### [PROBLEM DESCRIPTION]
The entries are to be repeated verbatim, with nothing left out.

### [Records contained in a dataset]
+-------+

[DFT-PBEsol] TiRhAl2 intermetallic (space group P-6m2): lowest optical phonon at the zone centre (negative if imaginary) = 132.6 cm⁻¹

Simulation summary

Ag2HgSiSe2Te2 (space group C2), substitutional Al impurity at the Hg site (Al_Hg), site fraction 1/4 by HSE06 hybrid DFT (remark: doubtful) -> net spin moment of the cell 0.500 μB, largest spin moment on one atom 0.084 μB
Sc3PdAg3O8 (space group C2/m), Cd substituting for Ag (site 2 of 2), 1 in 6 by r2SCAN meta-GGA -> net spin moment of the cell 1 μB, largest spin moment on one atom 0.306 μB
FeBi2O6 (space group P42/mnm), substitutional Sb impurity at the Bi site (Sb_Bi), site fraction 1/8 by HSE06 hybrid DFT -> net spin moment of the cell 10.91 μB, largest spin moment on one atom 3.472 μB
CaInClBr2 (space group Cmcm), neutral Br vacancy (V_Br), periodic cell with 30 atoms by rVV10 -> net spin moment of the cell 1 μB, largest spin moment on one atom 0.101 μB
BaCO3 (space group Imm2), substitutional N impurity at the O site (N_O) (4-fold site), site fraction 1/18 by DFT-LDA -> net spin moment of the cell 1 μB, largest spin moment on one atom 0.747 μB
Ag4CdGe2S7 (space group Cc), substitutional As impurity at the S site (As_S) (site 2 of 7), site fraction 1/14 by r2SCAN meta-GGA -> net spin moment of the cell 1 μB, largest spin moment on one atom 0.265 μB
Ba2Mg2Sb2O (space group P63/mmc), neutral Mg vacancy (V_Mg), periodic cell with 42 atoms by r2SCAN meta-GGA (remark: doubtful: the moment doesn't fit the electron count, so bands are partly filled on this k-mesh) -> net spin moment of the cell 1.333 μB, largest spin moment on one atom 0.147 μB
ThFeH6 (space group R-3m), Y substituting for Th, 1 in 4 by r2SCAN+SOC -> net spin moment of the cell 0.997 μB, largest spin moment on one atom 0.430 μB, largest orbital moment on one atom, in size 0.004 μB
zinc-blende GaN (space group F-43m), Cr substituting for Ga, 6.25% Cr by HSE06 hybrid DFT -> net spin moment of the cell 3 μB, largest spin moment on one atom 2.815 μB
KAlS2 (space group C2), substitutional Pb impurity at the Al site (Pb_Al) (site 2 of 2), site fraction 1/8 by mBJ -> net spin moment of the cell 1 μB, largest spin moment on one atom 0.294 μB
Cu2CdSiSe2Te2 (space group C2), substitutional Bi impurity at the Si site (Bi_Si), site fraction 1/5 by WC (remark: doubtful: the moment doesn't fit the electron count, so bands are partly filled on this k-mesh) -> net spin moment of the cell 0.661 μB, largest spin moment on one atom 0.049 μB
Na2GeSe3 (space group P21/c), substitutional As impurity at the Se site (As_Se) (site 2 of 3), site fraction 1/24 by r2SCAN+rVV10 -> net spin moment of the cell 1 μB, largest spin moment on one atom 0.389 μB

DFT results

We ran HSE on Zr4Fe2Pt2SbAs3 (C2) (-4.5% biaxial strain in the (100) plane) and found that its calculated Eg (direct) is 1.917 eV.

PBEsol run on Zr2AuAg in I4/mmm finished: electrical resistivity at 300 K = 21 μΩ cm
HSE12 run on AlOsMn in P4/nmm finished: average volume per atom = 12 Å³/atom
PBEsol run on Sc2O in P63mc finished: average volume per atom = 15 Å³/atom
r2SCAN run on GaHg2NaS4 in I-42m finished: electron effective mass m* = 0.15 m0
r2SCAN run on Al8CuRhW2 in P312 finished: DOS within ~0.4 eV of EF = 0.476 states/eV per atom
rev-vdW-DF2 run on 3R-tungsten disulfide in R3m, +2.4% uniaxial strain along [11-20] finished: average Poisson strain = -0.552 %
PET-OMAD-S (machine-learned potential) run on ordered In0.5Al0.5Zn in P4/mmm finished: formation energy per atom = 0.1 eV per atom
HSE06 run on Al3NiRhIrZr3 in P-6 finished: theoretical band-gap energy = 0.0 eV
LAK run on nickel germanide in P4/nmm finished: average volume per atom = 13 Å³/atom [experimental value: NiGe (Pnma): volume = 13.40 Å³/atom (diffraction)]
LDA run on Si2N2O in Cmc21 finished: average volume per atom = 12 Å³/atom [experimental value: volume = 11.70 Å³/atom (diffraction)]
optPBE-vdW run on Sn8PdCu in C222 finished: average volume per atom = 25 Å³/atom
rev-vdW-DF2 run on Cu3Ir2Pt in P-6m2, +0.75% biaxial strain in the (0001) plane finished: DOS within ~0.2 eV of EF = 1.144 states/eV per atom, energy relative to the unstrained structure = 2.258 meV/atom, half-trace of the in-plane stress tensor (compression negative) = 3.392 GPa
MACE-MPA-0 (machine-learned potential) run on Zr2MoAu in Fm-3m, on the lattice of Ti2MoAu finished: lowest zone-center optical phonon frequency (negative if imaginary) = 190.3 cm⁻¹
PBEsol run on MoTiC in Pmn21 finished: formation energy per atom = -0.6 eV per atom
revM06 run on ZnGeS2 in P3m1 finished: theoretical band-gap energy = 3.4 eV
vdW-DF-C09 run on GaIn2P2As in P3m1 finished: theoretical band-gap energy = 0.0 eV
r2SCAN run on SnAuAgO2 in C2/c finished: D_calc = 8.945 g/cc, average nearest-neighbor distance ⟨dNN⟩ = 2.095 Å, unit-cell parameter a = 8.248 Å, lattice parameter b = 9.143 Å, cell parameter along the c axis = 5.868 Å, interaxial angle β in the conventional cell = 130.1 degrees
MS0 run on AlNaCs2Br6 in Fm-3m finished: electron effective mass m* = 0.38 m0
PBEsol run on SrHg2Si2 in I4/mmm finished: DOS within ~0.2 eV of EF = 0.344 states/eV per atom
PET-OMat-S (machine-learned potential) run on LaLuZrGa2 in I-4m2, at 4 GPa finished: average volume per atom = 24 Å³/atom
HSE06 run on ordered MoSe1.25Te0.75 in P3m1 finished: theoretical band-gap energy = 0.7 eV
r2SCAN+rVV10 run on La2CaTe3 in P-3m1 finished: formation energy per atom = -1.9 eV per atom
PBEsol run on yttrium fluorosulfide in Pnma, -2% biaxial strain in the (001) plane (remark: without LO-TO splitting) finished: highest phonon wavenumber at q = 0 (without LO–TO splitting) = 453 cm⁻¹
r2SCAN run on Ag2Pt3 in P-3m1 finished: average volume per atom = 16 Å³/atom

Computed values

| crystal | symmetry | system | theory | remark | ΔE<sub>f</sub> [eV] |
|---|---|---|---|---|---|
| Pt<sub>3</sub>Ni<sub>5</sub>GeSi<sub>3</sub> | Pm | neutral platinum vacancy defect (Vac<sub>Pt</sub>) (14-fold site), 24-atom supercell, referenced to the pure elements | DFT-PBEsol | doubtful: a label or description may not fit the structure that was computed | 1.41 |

+-------+

### [ANSWER TO THE PROBLEM]
[DFT-PBEsol] TiRhAl2 intermetallic (space group P-6m2): lowest optical phonon at the zone centre (negative if imaginary) = 132.6 cm⁻¹

Simulation summary

Ag2HgSiSe2Te2 (space group C2), substitutional Al impurity at the Hg site (Al_Hg), site fraction 1/4 by HSE06 hybrid DFT (remark: doubtful) -> net spin moment of the cell 0.500 μB, largest spin moment on one atom 0.084 μB
Sc3PdAg3O8 (space group C2/m), Cd substituting for Ag (site 2 of 2), 1 in 6 by r2SCAN meta-GGA -> net spin moment of the cell 1 μB, largest spin moment on one atom 0.306 μB
FeBi2O6 (space group P42/mnm), substitutional Sb impurity at the Bi site (Sb_Bi), site fraction 1/8 by HSE06 hybrid DFT -> net spin moment of the cell 10.91 μB, largest spin moment on one atom 3.472 μB
CaInClBr2 (space group Cmcm), neutral Br vacancy (V_Br), periodic cell with 30 atoms by rVV10 -> net spin moment of the cell 1 μB, largest spin moment on one atom 0.101 μB
BaCO3 (space group Imm2), substitutional N impurity at the O site (N_O) (4-fold site), site fraction 1/18 by DFT-LDA -> net spin moment of the cell 1 μB, largest spin moment on one atom 0.747 μB
Ag4CdGe2S7 (space group Cc), substitutional As impurity at the S site (As_S) (site 2 of 7), site fraction 1/14 by r2SCAN meta-GGA -> net spin moment of the cell 1 μB, largest spin moment on one atom 0.265 μB
Ba2Mg2Sb2O (space group P63/mmc), neutral Mg vacancy (V_Mg), periodic cell with 42 atoms by r2SCAN meta-GGA (remark: doubtful: the moment doesn't fit the electron count, so bands are partly filled on this k-mesh) -> net spin moment of the cell 1.333 μB, largest spin moment on one atom 0.147 μB
ThFeH6 (space group R-3m), Y substituting for Th, 1 in 4 by r2SCAN+SOC -> net spin moment of the cell 0.997 μB, largest spin moment on one atom 0.430 μB, largest orbital moment on one atom, in size 0.004 μB
zinc-blende GaN (space group F-43m), Cr substituting for Ga, 6.25% Cr by HSE06 hybrid DFT -> net spin moment of the cell 3 μB, largest spin moment on one atom 2.815 μB
KAlS2 (space group C2), substitutional Pb impurity at the Al site (Pb_Al) (site 2 of 2), site fraction 1/8 by mBJ -> net spin moment of the cell 1 μB, largest spin moment on one atom 0.294 μB
Cu2CdSiSe2Te2 (space group C2), substitutional Bi impurity at the Si site (Bi_Si), site fraction 1/5 by WC (remark: doubtful: the moment doesn't fit the electron count, so bands are partly filled on this k-mesh) -> net spin moment of the cell 0.661 μB, largest spin moment on one atom 0.049 μB
Na2GeSe3 (space group P21/c), substitutional As impurity at the Se site (As_Se) (site 2 of 3), site fraction 1/24 by r2SCAN+rVV10 -> net spin moment of the cell 1 μB, largest spin moment on one atom 0.389 μB

DFT results

We ran HSE on Zr4Fe2Pt2SbAs3 (C2) (-4.5% biaxial strain in the (100) plane) and found that its calculated Eg (direct) is 1.917 eV.

PBEsol run on Zr2AuAg in I4/mmm finished: electrical resistivity at 300 K = 21 μΩ cm
HSE12 run on AlOsMn in P4/nmm finished: average volume per atom = 12 Å³/atom
PBEsol run on Sc2O in P63mc finished: average volume per atom = 15 Å³/atom
r2SCAN run on GaHg2NaS4 in I-42m finished: electron effective mass m* = 0.15 m0
r2SCAN run on Al8CuRhW2 in P312 finished: DOS within ~0.4 eV of EF = 0.476 states/eV per atom
rev-vdW-DF2 run on 3R-tungsten disulfide in R3m, +2.4% uniaxial strain along [11-20] finished: average Poisson strain = -0.552 %
PET-OMAD-S (machine-learned potential) run on ordered In0.5Al0.5Zn in P4/mmm finished: formation energy per atom = 0.1 eV per atom
HSE06 run on Al3NiRhIrZr3 in P-6 finished: theoretical band-gap energy = 0.0 eV
LAK run on nickel germanide in P4/nmm finished: average volume per atom = 13 Å³/atom [experimental value: NiGe (Pnma): volume = 13.40 Å³/atom (diffraction)]
LDA run on Si2N2O in Cmc21 finished: average volume per atom = 12 Å³/atom [experimental value: volume = 11.70 Å³/atom (diffraction)]
optPBE-vdW run on Sn8PdCu in C222 finished: average volume per atom = 25 Å³/atom
rev-vdW-DF2 run on Cu3Ir2Pt in P-6m2, +0.75% biaxial strain in the (0001) plane finished: DOS within ~0.2 eV of EF = 1.144 states/eV per atom, energy relative to the unstrained structure = 2.258 meV/atom, half-trace of the in-plane stress tensor (compression negative) = 3.392 GPa
MACE-MPA-0 (machine-learned potential) run on Zr2MoAu in Fm-3m, on the lattice of Ti2MoAu finished: lowest zone-center optical phonon frequency (negative if imaginary) = 190.3 cm⁻¹
PBEsol run on MoTiC in Pmn21 finished: formation energy per atom = -0.6 eV per atom
revM06 run on ZnGeS2 in P3m1 finished: theoretical band-gap energy = 3.4 eV
vdW-DF-C09 run on GaIn2P2As in P3m1 finished: theoretical band-gap energy = 0.0 eV
r2SCAN run on SnAuAgO2 in C2/c finished: D_calc = 8.945 g/cc, average nearest-neighbor distance ⟨dNN⟩ = 2.095 Å, unit-cell parameter a = 8.248 Å, lattice parameter b = 9.143 Å, cell parameter along the c axis = 5.868 Å, interaxial angle β in the conventional cell = 130.1 degrees
MS0 run on AlNaCs2Br6 in Fm-3m finished: electron effective mass m* = 0.38 m0
PBEsol run on SrHg2Si2 in I4/mmm finished: DOS within ~0.2 eV of EF = 0.344 states/eV per atom
PET-OMat-S (machine-learned potential) run on LaLuZrGa2 in I-4m2, at 4 GPa finished: average volume per atom = 24 Å³/atom
HSE06 run on ordered MoSe1.25Te0.75 in P3m1 finished: theoretical band-gap energy = 0.7 eV
r2SCAN+rVV10 run on La2CaTe3 in P-3m1 finished: formation energy per atom = -1.9 eV per atom
PBEsol run on yttrium fluorosulfide in Pnma, -2% biaxial strain in the (001) plane (remark: without LO-TO splitting) finished: highest phonon wavenumber at q = 0 (without LO–TO splitting) = 453 cm⁻¹
r2SCAN run on Ag2Pt3 in P-3m1 finished: average volume per atom = 16 Å³/atom

Computed values

| crystal | symmetry | system | theory | remark | ΔE<sub>f</sub> [eV] |
|---|---|---|---|---|---|
| Pt<sub>3</sub>Ni<sub>5</sub>GeSi<sub>3</sub> | Pm | neutral platinum vacancy defect (Vac<sub>Pt</sub>) (14-fold site), 24-atom supercell, referenced to the pure elements | DFT-PBEsol | doubtful: a label or description may not fit the structure that was computed | 1.41 |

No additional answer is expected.